*** Passage ***
The companies said the combination will have to pass an antitrust review by either the Federal Trade Commission or the Department of Justice.

Few analysts expect the government to try to block the deal, however, despite close scrutiny by regulators.

Supermarkets and restaurants _ two large buyers of beer _ will play a large role in the review, said Veronica Kayne, an attorney at Haynes & Boone and former FTC antitrust official.

But the emergence of many smaller brewers has made the industry more competitive than it was a decade ago, said William MacLeod, an attorney at Kelley Drye Collier Shannon and former antitrust official at the Department of Justice. That makes the transaction "much more feasible" now, he said.

Regulators might even see the pairing as helping offset Anheuser-Busch's dominance, Mark Swartzberg, a Stifel Nicolaus analyst wrote in a research note.
*** End of Passage ***
## The task
According to the passage on the antitrust review of the brewers' combination, which two large buyers of beer will play a large role in the review?
*** Data for analysis ***
W2TaMoGe2Si6 (I4mm)

W2TaMoGe2Si6 was built from WMoGeSi3 (P4mm; itself made from WSi2 by substitution) by replacing 50% of the Mo by Ta in an ordered pattern.

VASP relaxed the cell in PBEsol, with PBE PAW potentials (Si, Ge_d, Mo_sv, Ta_pv, W_sv), a 500 eV cutoff, Gaussian smearing of 0.1 eV. A copy was also relaxed with the machine-learned potential MACE-MPA-0.

Computing times, on virtual CPUs of a shared server
Method | k-points | One run
PBEsol (VASP) | 7×7×7 | 4.6 min on 1 CPU
MACE-MPA-0 | n/a | under 1 s on 1 CPU
One run is the wall time to compute the 12-atom cell from scratch, at fixed geometry with those k-points, plus any analysis of its bands, orbitals and charges, which differs between methods.

The density of states is a broadened average over interpolated bands, and can be 20% or more from the value at the Fermi level itself.

The crystal is tetragonal (I4mm). Its primitive cell in extended XYZ format, in Å:
12
Lattice="-3.2367 -3.2367 0 -3.2367 3.2367 0 3.2367 0 -8.0069" pbc="T T T"
Si 0 0 -5.268
Si -3.237 0 -5.274
Si 0 0 -2.677
Si -3.237 0 -2.672
Si -1.618 1.618 -1.365
Si -1.618 -1.618 -1.365
Ge -1.618 1.618 -6.68
Ge -1.618 -1.618 -6.68
Ta 0 0 -0.034
Mo -3.237 0 -0.056
W -1.618 1.618 -3.982
W -1.618 -1.618 -3.982

At 0 K, MACE-MPA-0 finds no imaginary vibration in a supercell of 48 atoms. Its PBEsol energy of mixing from WMoGeSi3 and WTaGeSi3 in the P4mm structure is +10 meV/atom.

Property | PBEsol | MACE-MPA-0
Formation energy (eV/atom) | −0.396 | −0.303
Volume per atom (Å³) | 13.98 | 14.10
Bulk modulus (GPa) | n/a | 246
Density of states within 0.4 eV of E_F (states/eV per atom) | 0.25 | n/a

It has no band gap in PBEsol, and the states at the Fermi level are mainly W d, Mo d and Ta d.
*** End of Data for analysis ***
## Result for this task
Supermarkets and restaurants.